EXERCISE GOAL:
From top to bottom, reproduce the listing without a single change.

DATASET SECTION:
----

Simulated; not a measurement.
{"formula": "Ta5Ru6Ga", "space_group": "Immm", "property": "electric field gradients and quadrupole couplings", "method": {"name": "r²SCAN", "program": "dft", "known_error": "In our tests on 74 crystals, 83 quadrupole couplings of various elements lay typically 10% from the measured ones, and within 25% four times in five, though small ones can be far off."}, "notes": ["The gradients are for atoms at rest. Vzz is the tensor's principal value of largest size. A coupling is the size of eQVzz/h, for the isotope's tabulated quadrupole moment Q (Stone, IAEA, INDC(NDS)-0833, 2021). A site's number counts its element's sites in the structure's order.", "Spin–orbit coupling is left out, which can move the gradients at and beside Ta. In our tests it moved some heavy elements' by next to nothing, and Bi's in Bi₂Se₃ by over half."], "caution": "Some of these results are doubtful; see the notes after them.", "values": {"sites": {"Ta1": {"Vzz_1e21_V_per_m2": 14.4, "asymmetry": 0.21, "isotope": "181Ta", "quadrupole_coupling_size_MHz": 1101, "highest_NQR_line_MHz": 235}, "Ta2": {"Vzz_1e21_V_per_m2": -7.77, "asymmetry": 0.39, "isotope": "181Ta", "quadrupole_coupling_size_MHz": 595, "highest_NQR_line_MHz": 126}, "Ta3": {"Vzz_1e21_V_per_m2": 3.4, "asymmetry": 0.52, "isotope": "181Ta", "quadrupole_coupling_size_MHz": 261, "highest_NQR_line_MHz": 54.3}, "Ru1": {"Vzz_1e21_V_per_m2": -2.44, "asymmetry": 0.78, "isotope": "101Ru", "quadrupole_coupling_size_MHz": 27.2, "highest_NQR_line_MHz": 7.45}, "Ru2": {"Vzz_1e21_V_per_m2": -1.23, "asymmetry": 0.19, "isotope": "101Ru", "quadrupole_coupling_size_MHz": 13.7, "highest_NQR_line_MHz": 4.09}, "Ga": {"Vzz_1e21_V_per_m2": -1.23, "asymmetry": 0.79, "Vzz_axis": "along c", "isotope": "69Ga", "quadrupole_coupling_size_MHz": 5.07, "highest_NQR_line_MHz": 2.79}}}, "structure": {"cell": {"a": 4.426, "b": 6.111, "c": 13.594}, "sites": [["Ta", "2a", 0, 0, 0], ["Ta", "4i", 0, 0, 0.3334], ["Ta", "4j", 0.5, 0, 0.1709], ["Ru", "4h", 0, 0.2502, 0.5], ["Ru", "8l", 0, 0.2509, 0.1581], ["Ga", "2d", 0.5, 0, 0.5]], "relaxed_in": "r²SCAN", "starting_structure": "a calculated one from the Alexandria database"}, "ground_state": {"method": "r²SCAN", "program": "dft", "energy_above_hull_meV_per_atom": 74, "magnetic_order": "none"}, "notes_on_the_results": {"notes": ["By Löwdin's projections, Ga's p orbital along the axis of Vzz holds 0.87 electrons, and the two across it 0.84 each on average. These counts move charge from anions to cations, so they compare only between sites with like neighbours, and to about 0.03 electron. In our tests an imbalance of under 0.2 electron followed the gradient poorly.", "At Ta1, Ta2, Ta3, Ru1 and Ru2, a coarser mesh of k-points may change the gradient by up to a quarter, or by 0.04 × 10²¹ V/m² where it is small."]}, "run_times": {"this_property": ["r²SCAN single point with electric field gradients (12 atoms, 1,125 k-points): 13 s on 16 vCPUs (AMD EPYC).", "r²SCAN single point with electric field gradients (12 atoms, 480 k-points): 53 s on 4 vCPUs (Intel Xeon).", "r²SCAN single point (12 atoms, 480 k-points): 72 s on 4 vCPUs (Intel Xeon).", "Together these used 12 vCPU-minutes."]}}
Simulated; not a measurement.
{"formula": "Cs2CdSn", "space_group": "Cmcm", "property": "electric field gradients and quadrupole couplings", "method": {"name": "r²SCAN", "program": "dft", "known_error": "In our tests on 74 crystals, 83 quadrupole couplings of various elements lay typically 10% from the measured ones, and within 25% four times in five, though small ones can be far off."}, "notes": ["The gradients are for atoms at rest. Vzz is the tensor's principal value of largest size. A coupling is the size of eQVzz/h, for the isotope's tabulated quadrupole moment Q (Stone, IAEA, INDC(NDS)-0833, 2021).", "Spin–orbit coupling is left out, which can move the gradients at and beside Sn. In our tests it moved some heavy elements' by next to nothing, and Bi's in Bi₂Se₃ by over half."], "caution": "Some of these results are doubtful; see the notes after them.", "structure": {"cell": {"a": 12.085, "b": 8.813, "c": 7.034}, "sites": [["Cs", "8g", 0.1674, 0.3516, 0.25], ["Cd", "4a", 0, 0, 0], ["Sn", "4c", 0, 0.757, 0.25]], "relaxed_in": "r²SCAN", "starting_structure": "a calculated one from the Open Quantum Materials Database"}, "values": {"sites": {"Cs": {"Vzz_1e21_V_per_m2": -4.05, "asymmetry": 0.17, "isotope": "133Cs", "quadrupole_coupling_size_MHz": 0.336, "highest_NQR_line_MHz": 0.072}, "Cd": {"Vzz_1e21_V_per_m2": -24.8, "asymmetry": 0.31}, "Sn": {"Vzz_1e21_V_per_m2": -4.63, "asymmetry": 0.83}}}, "ground_state": {"method": "r²SCAN", "program": "dft", "energy_above_hull_meV_per_atom": 0, "magnetic_order": "none"}, "notes_on_the_results": {"notes": ["Where the asymmetry is near 1, Vzz's sign and axis say little.", "The remaining notes are on the crystal's structure and ground state.", "In r²SCAN, a gap as narrow as this crystal's is often half the real one, or less."]}, "run_times": {"this_property": ["r²SCAN single point with electric field gradients (8 atoms, 120 k-points): 31 s on 4 vCPUs (Intel Xeon)."]}}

----

EXERCISE ANSWER:
Simulated; not a measurement.
{"formula": "Ta5Ru6Ga", "space_group": "Immm", "property": "electric field gradients and quadrupole couplings", "method": {"name": "r²SCAN", "program": "dft", "known_error": "In our tests on 74 crystals, 83 quadrupole couplings of various elements lay typically 10% from the measured ones, and within 25% four times in five, though small ones can be far off."}, "notes": ["The gradients are for atoms at rest. Vzz is the tensor's principal value of largest size. A coupling is the size of eQVzz/h, for the isotope's tabulated quadrupole moment Q (Stone, IAEA, INDC(NDS)-0833, 2021). A site's number counts its element's sites in the structure's order.", "Spin–orbit coupling is left out, which can move the gradients at and beside Ta. In our tests it moved some heavy elements' by next to nothing, and Bi's in Bi₂Se₃ by over half."], "caution": "Some of these results are doubtful; see the notes after them.", "values": {"sites": {"Ta1": {"Vzz_1e21_V_per_m2": 14.4, "asymmetry": 0.21, "isotope": "181Ta", "quadrupole_coupling_size_MHz": 1101, "highest_NQR_line_MHz": 235}, "Ta2": {"Vzz_1e21_V_per_m2": -7.77, "asymmetry": 0.39, "isotope": "181Ta", "quadrupole_coupling_size_MHz": 595, "highest_NQR_line_MHz": 126}, "Ta3": {"Vzz_1e21_V_per_m2": 3.4, "asymmetry": 0.52, "isotope": "181Ta", "quadrupole_coupling_size_MHz": 261, "highest_NQR_line_MHz": 54.3}, "Ru1": {"Vzz_1e21_V_per_m2": -2.44, "asymmetry": 0.78, "isotope": "101Ru", "quadrupole_coupling_size_MHz": 27.2, "highest_NQR_line_MHz": 7.45}, "Ru2": {"Vzz_1e21_V_per_m2": -1.23, "asymmetry": 0.19, "isotope": "101Ru", "quadrupole_coupling_size_MHz": 13.7, "highest_NQR_line_MHz": 4.09}, "Ga": {"Vzz_1e21_V_per_m2": -1.23, "asymmetry": 0.79, "Vzz_axis": "along c", "isotope": "69Ga", "quadrupole_coupling_size_MHz": 5.07, "highest_NQR_line_MHz": 2.79}}}, "structure": {"cell": {"a": 4.426, "b": 6.111, "c": 13.594}, "sites": [["Ta", "2a", 0, 0, 0], ["Ta", "4i", 0, 0, 0.3334], ["Ta", "4j", 0.5, 0, 0.1709], ["Ru", "4h", 0, 0.2502, 0.5], ["Ru", "8l", 0, 0.2509, 0.1581], ["Ga", "2d", 0.5, 0, 0.5]], "relaxed_in": "r²SCAN", "starting_structure": "a calculated one from the Alexandria database"}, "ground_state": {"method": "r²SCAN", "program": "dft", "energy_above_hull_meV_per_atom": 74, "magnetic_order": "none"}, "notes_on_the_results": {"notes": ["By Löwdin's projections, Ga's p orbital along the axis of Vzz holds 0.87 electrons, and the two across it 0.84 each on average. These counts move charge from anions to cations, so they compare only between sites with like neighbours, and to about 0.03 electron. In our tests an imbalance of under 0.2 electron followed the gradient poorly.", "At Ta1, Ta2, Ta3, Ru1 and Ru2, a coarser mesh of k-points may change the gradient by up to a quarter, or by 0.04 × 10²¹ V/m² where it is small."]}, "run_times": {"this_property": ["r²SCAN single point with electric field gradients (12 atoms, 1,125 k-points): 13 s on 16 vCPUs (AMD EPYC).", "r²SCAN single point with electric field gradients (12 atoms, 480 k-points): 53 s on 4 vCPUs (Intel Xeon).", "r²SCAN single point (12 atoms, 480 k-points): 72 s on 4 vCPUs (Intel Xeon).", "Together these used 12 vCPU-minutes."]}}
Simulated; not a measurement.
{"formula": "Cs2CdSn", "space_group": "Cmcm", "property": "electric field gradients and quadrupole couplings", "method": {"name": "r²SCAN", "program": "dft", "known_error": "In our tests on 74 crystals, 83 quadrupole couplings of various elements lay typically 10% from the measured ones, and within 25% four times in five, though small ones can be far off."}, "notes": ["The gradients are for atoms at rest. Vzz is the tensor's principal value of largest size. A coupling is the size of eQVzz/h, for the isotope's tabulated quadrupole moment Q (Stone, IAEA, INDC(NDS)-0833, 2021).", "Spin–orbit coupling is left out, which can move the gradients at and beside Sn. In our tests it moved some heavy elements' by next to nothing, and Bi's in Bi₂Se₃ by over half."], "caution": "Some of these results are doubtful; see the notes after them.", "structure": {"cell": {"a": 12.085, "b": 8.813, "c": 7.034}, "sites": [["Cs", "8g", 0.1674, 0.3516, 0.25], ["Cd", "4a", 0, 0, 0], ["Sn", "4c", 0, 0.757, 0.25]], "relaxed_in": "r²SCAN", "starting_structure": "a calculated one from the Open Quantum Materials Database"}, "values": {"sites": {"Cs": {"Vzz_1e21_V_per_m2": -4.05, "asymmetry": 0.17, "isotope": "133Cs", "quadrupole_coupling_size_MHz": 0.336, "highest_NQR_line_MHz": 0.072}, "Cd": {"Vzz_1e21_V_per_m2": -24.8, "asymmetry": 0.31}, "Sn": {"Vzz_1e21_V_per_m2": -4.63, "asymmetry": 0.83}}}, "ground_state": {"method": "r²SCAN", "program": "dft", "energy_above_hull_meV_per_atom": 0, "magnetic_order": "none"}, "notes_on_the_results": {"notes": ["Where the asymmetry is near 1, Vzz's sign and axis say little.", "The remaining notes are on the crystal's structure and ground state.", "In r²SCAN, a gap as narrow as this crystal's is often half the real one, or less."]}, "run_times": {"this_property": ["r²SCAN single point with electric field gradients (8 atoms, 120 k-points): 31 s on 4 vCPUs (Intel Xeon)."]}}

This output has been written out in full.